In Mary Grueso’s writing and black doll making, the poet wishes to emphasize the lack of representation in the doll industry in Colombia when she was a child. However, according to the poet, this lack made it possible for the imagination of parents and children on the coast to reinvent dolls made of bread and banana that were and are part of the Catholic baptism ritual imposed during Spanish colonization in Colombia in the 14th century. It is understood that after baptism, the Holy Spirit is received through immersion in water. After the ritual, there is a dinner, where the bread and water are blessed and distributed to the congregation. The bread represents the body, and the water the blood. Thus, the making of the doll, more than a reproduction of the past, is and will continue to be an act of community formation that imparts ancestral knowledge. Grueso, just as many families in the Pacific do, transforms the ritual and legacy of Catholicism and offers it a new protocolary and ancestral value. This act responds to the imposition of cultural knowledge and becomes religious syncretism; however, this act goes beyond the composition or mixtures of traditional customs. What Grueso emphasizes is the resignification of a ritual and the response to the omission of the deficiencies of visual representation in Afro-descendant childhood.
Cultural and Identity Counternarrative: Who is Mary Grueso Romero?
Mary Grueso Romero was born in the town of Chuare Napi, in Cauca. She is one of the most relevant and important intellectual figures of the Colombian Pacific, considered one of the best Afro-Colombian poets due to her work and advocacy for her race, identity, libertarian struggle, and ancestral legacy. She has explored various narrative realms, ranging from romantic and erotic themes to later delving into social poetry and, finally, into the realm of children’s literature. Grueso is a specialist in teaching literature and a high school teacher at the Guapi National Normal School. She has taught at the Universidad del Valle, Universidad Libre, and Universidad del Pacífico. The poet has fifteen books of poetry and nine of children’s literature. Among the most notable, From The Trunk To The School (2004), I Am Black (2008), Take Me Before The Night Comes (2009), When The Ancestors Call (2009), La Cucarachita Mandinga (2017).

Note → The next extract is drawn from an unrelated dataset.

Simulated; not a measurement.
{"formula": "ScZr3Sn2", "space_group": "P-4m2", "property": "Mössbauer parameters", "of": {"nucleus": "119Sn"}, "method": {"name": "r²SCAN", "program": "dft", "known_error": "In our tests its isomer shifts missed 27 measured ones by 0.12 mm/s on average, and its splittings were typically a quarter off, and too large for tin(II)."}, "notes": ["The parameters are for atoms at rest. Velocities are for the γ ray of 23.87 keV. The splitting has the sign of eQVzz, for the excited level's tabulated quadrupole moment Q of −132 mb (Stone, IAEA, INDC(NDS)-0833, 2021).", "The hyperfine field rests on the calculated magnetic order, leaves out its orbital and dipolar parts, and isn't given as a value. At Sb in Pd₂MnSb it was 15% too large (Phys. Rev. C 13, OSTI 7362589).", "The isomer shift is against CaSnO₃ or SnO₂, from the density at the nucleus by a straight line that is fitted to the measured shifts of 27 sites. How well it ranks similar crystals hasn't been tested.", "Spin–orbit coupling is left out, which can move the gradients at and beside Sn. In our tests it moved some heavy elements' by next to nothing, and Bi's in Bi₂Se₃ by over half.", "The gradients are those of the magnetic state, whose order, uneven filling of the orbitals or slight distortion can give a site a gradient or an asymmetry that the structure's symmetry forbids.", "The remaining notes are on the crystal's structure and ground state.", "r²SCAN can give a metal moments that are too large, or that the real one lacks, and can choose the wrong order."], "structure": {"cell": {"a": 4.175, "c": 7.967}, "sites": [["Sc", "1a", 0, 0, 0], ["Zr", "1b", 0.5, 0.5, 0], ["Zr", "2g", 0, 0.5, 0.3517], ["Sn", "2g", 0, 0.5, 0.7229]], "relaxed_in": "r²SCAN", "starting_structure": "a calculated one from the Alexandria database"}, "values": {"sites": {"Sn": {"isomer_shift_mm_per_s": 1.66, "quadrupole_splitting_mm_per_s": 0.29, "Vzz_1e21_V_per_m2": -3.43, "asymmetry": 0.15, "Vzz_axis": "along c (towards a neighbouring Zr)", "contact_hyperfine_field_T": null}}}, "ground_state": {"method": "r²SCAN", "program": "dft", "energy_above_hull_meV_per_atom": 69, "magnetic_order": "antiferromagnetic"}, "notes_on_the_results": {"notes": ["At Sn the calculation gives a contact hyperfine field of zero.", "By Löwdin's projections, Sn's valence shell holds 1.35 s and 3.32 p electrons, of which the p orbital along the axis of Vzz holds 1.16 electrons, and the two across it 1.08 each on average. These counts move charge from anions to cations, so they compare only between sites with like neighbours, and to about 0.03 electron. In our tests an imbalance of under 0.2 electron followed the gradient poorly. In a few test crystals an s electron was worth about +3.6 mm/s of shift, and a p electron −0.4."]}, "run_times": {"this_property": ["r²SCAN single point with electric field gradients, 2 runs (24 atoms, spin-polarised): 74 s (180 k-points) and 5.6 min (320 k-points) on 16 vCPUs.", "r²SCAN single point (24 atoms, 200 k-points, spin-polarised): 79 s on 16 vCPUs (AMD EPYC).", "Together these used 2.2 vCPU-hours."]}}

Grueso considers that her poetry is not only appreciated and read in Colombia but also across the Americas. She recalls, particularly, her encounter with the Nobel Prize in Literature Derek Walcott, who told her, after listening to her verses, that she was “the great poet.” Grueso, an admirer of the Caribbean poet from the island of Santa Lucia, received this statement with humility, acknowledging that his lyrics and voice have a transformative effect on the listener and the reader. Yet, what distinguishes Grueso the most is the counternarrative she crafts through the redefinition of blackness in her writing. This resignification of blackness in her poems is achieved through the description of different perspectives; One of them, as Paula Cuero Valencia assures, is by drawing the daily life of the inhabitants of the Pacific, “without mockery, but exhorting those who with their way of proceeding continue to offer arguments for society to censor and satirize them.” (59) It also re-signifies blackness in the exaltation of the elements of its regional culture and its African heritage, among them: the songs, lullabies and praises that are part of the orality of its region.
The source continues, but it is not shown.